Information Processing in Agriculture (Sep 2024)
Detection of tiger puffer using improved YOLOv5 with prior knowledge fusion
Abstract
Tiger puffer is a commercially important fish cultured in high-density environments, and its accurate detection is indispensable for determining growth conditions and realizing accurate feeding. However, the detection precision and recall of farmed tiger puffer are low due to target blurring and occlusion in real farming environments. The farmed tiger puffer detection model, called knowledge aggregation YOLO (KAYOLO), fuses prior knowledge with improved YOLOv5 and was proposed to solve this problem. To alleviate feature loss caused by target blurring, we drew on the human practice of using prior knowledge for reasoning when recognizing blurred targets and used prior knowledge to strengthen the tiger puffer's features and improve detection precision. To address missed detection caused by mutual occlusion in high-density farming environments, a prediction box aggregation method, aggregating prediction boxes of the same object, was proposed to reduce the influence among different objects to improve detection recall.

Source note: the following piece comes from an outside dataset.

Computed values

SevenNet-l3i5 (machine-learned potential) gives TiNi2Cu (I-4m2) an elastic stiffness constant C44 of 80.92 GPa, a ν_VRH of 0.355, a v_L (polycrystal) of 5.604 km s⁻¹, a transverse sound velocity v_t of the polycrystalline aggregate of 2.656 km s⁻¹ and a Debye temperature from elastic constants of 387.8 K.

To validate the effectiveness of the proposed methods, ablation experiments, model performance experiments, and model robustness experiments were designed. The experimental results showed that KAYOLO's detection precision and recall results reached 94.92% and 92.21%, respectively. The two indices were improved by 1.29% and 1.35%, respectively, compared to those of YOLOv5. Compared with the recent state-of-the-art underwater object detection models, such as SWIPENet, RoIMix, FERNet, and SK-YOLOv5, KAYOLO achieved 2.09%, 1.63%, 1.13% and 0.85% higher precision and 1.2%, 0.18%, 1.74% and 0.39% higher recall, respectively. Experiments were conducted on different datasets to verify the model's robustness, and the precision and recall of KAYOLO were improved by approximately 1.3% compared to those of YOLOv5. The study showed that KAYOLO effectively enhanced farmed tiger puffer detection by reducing blurring and occlusion effects. Additionally, the model had a strong generalization ability on different datasets, indicating that the model can be adapted to different environments, and it has strong robustness.